Github user JoshRosen commented on the pull request:
https://github.com/apache/spark/pull/2828#issuecomment-59602394
**tl;dr**: _this patch looks pretty good to me based on the testing that
I've done so far. For my own interest / fun, I'd like to find a way to extend
my test coverage to include the "worker-initiated reconnect" and "master
restart" cases, but my tests shouldn't necessarily block the merging / review
of this patch._
To summarize my understanding of the failure scenarios that this PR
addresses:
- A worker becomes disassociated from the master, due to either:
- The master failing and restarting
- A transient network issue
These scenarios are similar but there's one subtle distinction. In the
first scenario, the master forgets all previously-registered workers. In the
second scenario, the master can remember that a worker was
previously-registered even though it may now be disassociated.

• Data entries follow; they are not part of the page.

Relaxed surfaces of Tl4SeCl2 (I-42d)

Miller indices refer to the conventional cell with roughly a = 9.6 Å, c = 9.9 Å. A slab's termination, or an adsorbate's site, needn't be the most stable one. Unless it was free, the lattice is the bulk crystal's, which may come from another functional.

A (101) slab (16 Cl, 8 Se and 32 Tl atoms), relaxed in r2SCAN+rVV10 with the first 18 atoms held:
56
Lattice="8.178 0 0 2.466 15.3262 0 0 0 27.8256" pbc="T T F"
Tl 7.388 2.597 12.209
Tl 5.968 6.432 12.214
Tl 4.532 10.26 12.209
Tl 3.112 14.095 12.214
Cl 2.128 1.362 12.955
Cl 7.45 9.025 12.955
Tl 3.209 4.234 13.191
Tl 8.531 11.897 13.191
Cl 3.361 7.404 13.913
Cl 8.683 15.067 13.913
Tl 8.621 6.155 14.635
Tl 5.765 13.818 14.635
Cl 6.308 4.138 14.871
Cl 3.452 11.802 14.871
Tl 0.306 1.836 15.617
Tl 4.395 1.844 15.612
Tl 1.539 9.507 15.612
Tl 5.628 9.499 15.617
Cl 0.731 3.608 7.476
Tl 6.288 2.06 7.952
Tl 3.333 9.808 8.125
Cl 3.85 0.089 8.221
Cl 9.311 7.923 8.216
Tl 7.268 5.702 8.846
Tl 8.326 13.184 8.839
Tl 4.258 13.375 8.815
Tl 3.022 5.508 8.869
Tl 1.941 2.167 9.712
Se 7.722 0.101 9.775
Se 4.828 8.055 9.917
Tl 7.284 9.872 9.862
Cl 5.146 3.715 10.429
Cl 2.172 11.393 10.517
Se 6.209 12.755 11.245
Tl 4.708 0.371 11.289
Se 0.907 5.103 11.339
Tl 1.866 8.016 11.343
Se 2.046 4.319 16.531
Tl 4.458 6.213 16.502
Tl 9.798 13.87 16.522
Se 7.386 11.928 16.579
Cl 2.219 0.087 17.321
Cl 7.452 7.727 17.364
Se 6.226 1.179 17.944
Se 3.283 9.12 17.989
Tl 4.301 12.011 17.97
Tl 7.092 4.179 18.12
Tl 3.251 2.829 18.996
Tl 1.646 6.377 18.994
Tl 8.679 10.34 19.002
Tl 7.085 14.149 18.962
Cl 4.555 5.552 19.641
Cl 9.892 12.963 19.598
Tl 5.536 8.27 19.726
Tl 0.292 0.568 19.82
Cl 0.702 3.609 20.357

A (001) slab (12 Cl, 6 Se and 24 Tl atoms), relaxed in r2SCAN+rVV10:
42
Lattice="9.3299 0 0 0 9.3299 0 0 0 28.8986" pbc="T T F"
Cl 5.864 6.806 7.526
Tl 6.49 3.892 7.841
Tl 3.092 5.332 7.906
Se 9.24 4.637 8.759
Tl 8.628 7.537 8.818
Tl 0.668 1.837 9.012
Cl 2.403 7.786 9.417
Cl 7.141 1.262 9.679
Tl 5.29 7.477 10.303
Tl 4.099 1.465 10.35
Se 4.58 4.469 10.577
Tl 1.659 5.372 11.337
Tl 7.56 4.038 11.364
Cl 1.28 2.362 11.944
Cl 8.069 7.066 12.066
Tl 7.613 0.755 12.746
Tl 1.662 8.754 12.666
Se 4.568 0.215 13.305
Tl 3.995 3.148 13.726
Tl 5.281 6.562 13.734
Cl 6.997 3.478 14.449
Cl 2.332 6.234 14.449
Tl 0.67 3.148 15.173
Tl 8.714 6.562 15.164
Se 0.097 0.215 15.594
Tl 6.382 0.755 16.153
Tl 3.003 8.754 16.233
Cl 5.926 7.066 16.833
Cl 3.385 2.362 16.954
Tl 6.435 4.038 17.535
Tl 3.006 5.372 17.562
Se 0.085 4.469 18.321
Tl 0.566 1.465 18.549
Tl 8.704 7.477 18.596
Cl 6.854 1.262 19.219
Cl 2.262 7.786 19.482
Tl 3.997 1.837 19.886
Se 4.754 4.637 20.14
Tl 5.367 7.537 20.08
Tl 1.573 5.332 20.993
Tl 7.505 3.892 21.058
Cl 8.131 6.806 21.373

A (101) slab (8 Cl, 4 Se and 16 Tl atoms), relaxed in r2SCAN+rVV10 with the first 11 atoms held:
28
Lattice="8.178 0 0 2.856 7.6631 0 0 0 27.1035" pbc="T T F"
Tl 9.51 4.557 11.284
Se 3.699 2.569 11.396
Tl 1.38 0.175 12.214
Tl 5.469 0.167 12.209
Cl 7.645 2.469 12.955
Tl 5.332 4.486 13.191
Cl 2.414 5.735 13.913
Tl 2.565 2.565 14.635
Cl 6.503 7.356 14.871
Tl 6.565 0.928 15.617
Tl 7.985 4.762 15.612
Cl 5.047 1.905 7.49
Tl 8.334 6.554 8.097
Cl 1.365 3.659 8.233
Tl 2.542 1.031 8.849
Tl 4.124 4.697 8.821
Tl 6.882 2.564 9.669
Se 10.53 7.282 9.962
Cl 6.415 5.978 10.726
Tl 3.903 6.274 16.453
Se 4.881 3.388 16.837
Cl 8.859 2.024 17.493
Tl 3.746 0.526 17.876
Se 9.08 6.168 18.033
Tl 2.718 3.902 19.087
Tl 6.818 4.127 19.092
Cl 4.631 6.272 19.686
Tl 7.677 0.415 19.766

A (112) slab (12 Cl, 6 Se and 24 Tl atoms), relaxed in r2SCAN+rVV10 with the first 16 atoms held:
42
Lattice="8.178 0 0 0 13.1944 0 0 0 26.0961" pbc="T T F"
Tl 0.646 4.033 11.099
Tl 4.735 5.862 11.099
Tl 3.162 11.54 11.69
Tl 7.251 11.55 11.69
Cl 0.986 0.708 12.22
Cl 5.075 9.188 12.22
Tl 3.299 2.564 13.042
Tl 7.388 7.332 13.042
Cl 6.217 4.006 13.056
Cl 2.128 5.89 13.056
Se 4.932 0 13.612
Se 0.843 9.896 13.612
Tl 7.299 1.654 14.72
Tl 3.209 8.242 14.72
Tl 5.968 10.631 14.997
Tl 1.879 12.46 14.997
Tl 7.351 12.634 7.374
Tl 5.822 4.673 7.837
Tl 1.736 4.967 7.805
Cl 7.938 2.295 8.306
Cl 3.803 7.08 8.3
Cl 0.638 10.747 9.078
Cl 5.11 12.409 9.105
Tl 6.074 8.959 9.178
Tl 2.287 0.78 9.264
Se 7.753 6.403 9.61
Se 3.69 3.362 9.795
Tl 1.861 8.278 10.555
Tl 6.082 1.63 10.852
Tl 4.336 4.989 15.397
Tl 0.188 5.023 15.724
Cl 6.274 7.37 16.084
Cl 2.054 2.578 16.408
Tl 4.518 0.569 16.875
Tl 0.546 9.151 16.977
Cl 3.368 10.46 17.004
Cl 7.454 12.575 17.008
Se 5.968 3.213 17.261
Se 2.282 6.565 17.372
Tl 4.513 8.136 18.43
Tl 8.152 1.8 18.565
Tl 3.33 4.023 18.718

A (110) slab (8 Cl, 4 Se and 16 Tl atoms), relaxed in r2SCAN+rVV10 with the first 12 atoms held:
28
Lattice="8.178 0 0 -2.466 7.7974 0 0 0 29.4233" pbc="T T F"
Tl 7.142 1.385 12.327
Cl 1.571 3.342 12.355
Se 4.089 0 13.062
Tl 4.489 3.328 13.797
Cl 5.569 6.405 13.77
Tl 1.722 1.108 14.717
Tl 0.489 5.006 14.707
Tl 3.256 7.227 15.626
Cl 6.802 2.506 15.653
Se 2.856 3.899 16.361
Tl 5.909 5.284 17.096
Cl 0.338 7.241 17.068
Tl -1.333 5.587 8.18
Tl 6.062 0.977 8.346
Cl 1.432 6.454 9.076
Se -2.387 7.709 9.917
Cl 5.862 3.37 10.139
Tl 2.967 1.407 10.477
Tl 3.504 5.771 11.277
Tl -0.499 5.781 11.61
Tl 0.734 1.882 17.813
Tl 4.737 1.873 18.147
Tl 1.734 5.305 18.946
Cl 4.629 7.269 19.284
Se -1.154 3.81 19.506
Cl 2.665 2.556 20.347
Tl 4.829 4.875 21.077
Tl -0.1 1.688 21.243

A (211) slab (12 Cl, 6 Se and 24 Tl atoms), relaxed in r2SCAN+rVV10 with the first 18 atoms held:
42
Lattice="8.178 0 0 0.3901 13.4284 0 0 0 25.602" pbc="T T F"
Tl 4.286 2.311 10.738
Tl 0.4 9.02 10.74
Tl 5.811 6.634 11.031
Tl 1.633 4.726 11.063
Tl 3.393 12.407 11.562
Tl 7.482 12.412 11.57
Cl 5.66 9.741 11.99
Se 1.233 1.466 12.058
Tl 7.044 3.243 12.955
Se 8.178 6.482 13.016
Tl 3.053 8.05 12.975
Cl 3.946 4.922 13.084
Cl 5.179 0.6 13.359
Cl 1.571 10.666 13.631
Tl 2.866 2.229 14.571
Tl 7.142 8.948 14.568
Tl 4.489 11.363 14.894
Tl 0.489 13.271 14.862
Tl 3.191 0.252 7.328
Tl 7.334 11.225 7.374
Tl 0.394 6.102 7.578
Tl 4.749 5.775 7.739
Cl 2.868 3.095 8.147
Se 6.782 8.317 8.362
Cl 1.499 11.885 9.021
Tl 0.157 1.519 9.17
Cl 2.606 7.201 9.2
Se 5.678 13.101 9.233
Tl 4.364 9.915 9.327
Cl 6.865 4.234 9.416
Tl 5.779 5.563 15.609
Tl 1.784 5.76 15.646
Cl 8.114 2.929 15.762
Se 4.049 8.184 15.756
Se 2.906 13.167 16.695
Tl 1.667 10.087 16.842
Tl 5.296 0.954 16.905
Cl 6.847 11.39 16.968
Cl 7.872 7.425 17.207
Cl 3.781 3.63 17.36
Tl 1.451 2.066 18.22
Tl 5.589 8.97 18.2

A (213) slab (20 Cl, 10 Se and 40 Tl atoms), relaxed in r2SCAN+rVV10 with the first 28 atoms held:
70
Lattice="8.178 0 0 -2.856 20.172 0 0 0 28.2129" pbc="T T F"
Tl -0.79 10.098 11.892
Se 0.843 12.723 11.956
Tl -0.88 17.797 12.086
Cl 2.128 8.685 12.184
Tl 3.162 1.019 12.302
Tl 7.251 1.029 12.3
Cl 0.986 3.439 12.365
Cl 6.217 6.837 12.548
Tl 3.299 5.419 12.814
Tl 1.879 15.506 12.819
Tl 5.968 13.712 13.173
Cl 2.219 18.986 13.276
Tl 3.209 11.314 13.363
Se 4.932 3.014 13.869
Tl 4.532 17.324 14.442
Se -2.013 19.95 14.506
Tl 7.299 4.851 14.636
Cl -0.728 15.911 14.734
Tl 0.306 8.246 14.852
Tl 4.395 8.255 14.85
Cl 6.308 10.665 14.915
Cl 3.361 14.063 15.098
Tl 1.879 2.561 15.37
Tl 0.443 12.646 15.364
Tl 5.968 0.766 15.723
Cl 2.219 6.041 15.826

In some of these scenarios, a disconnection may be reflected at the master,
worker, or both (perhaps at different times). For example, a master might
deregister a worker if it has not received Spark-level heartbeats from it, or a
worker might disassociate from a master due to the Akka failure detector being
triggered.
After this PR, there are two paths that can lead to a worker reconnection:
- A master (which stayed alive) receives a heartbeat from
previously-registered but now de-registered worker and asks that worker to
reconnect.
- A worker discovers that it has become disassociated from the master and
attempts to initiate a reconnection.
I've been working on building a Docker-based integration testing framework
for testing these sorts of Spark Standalone fault-tolerance issues (to
hopefully be released publicly sometime soon).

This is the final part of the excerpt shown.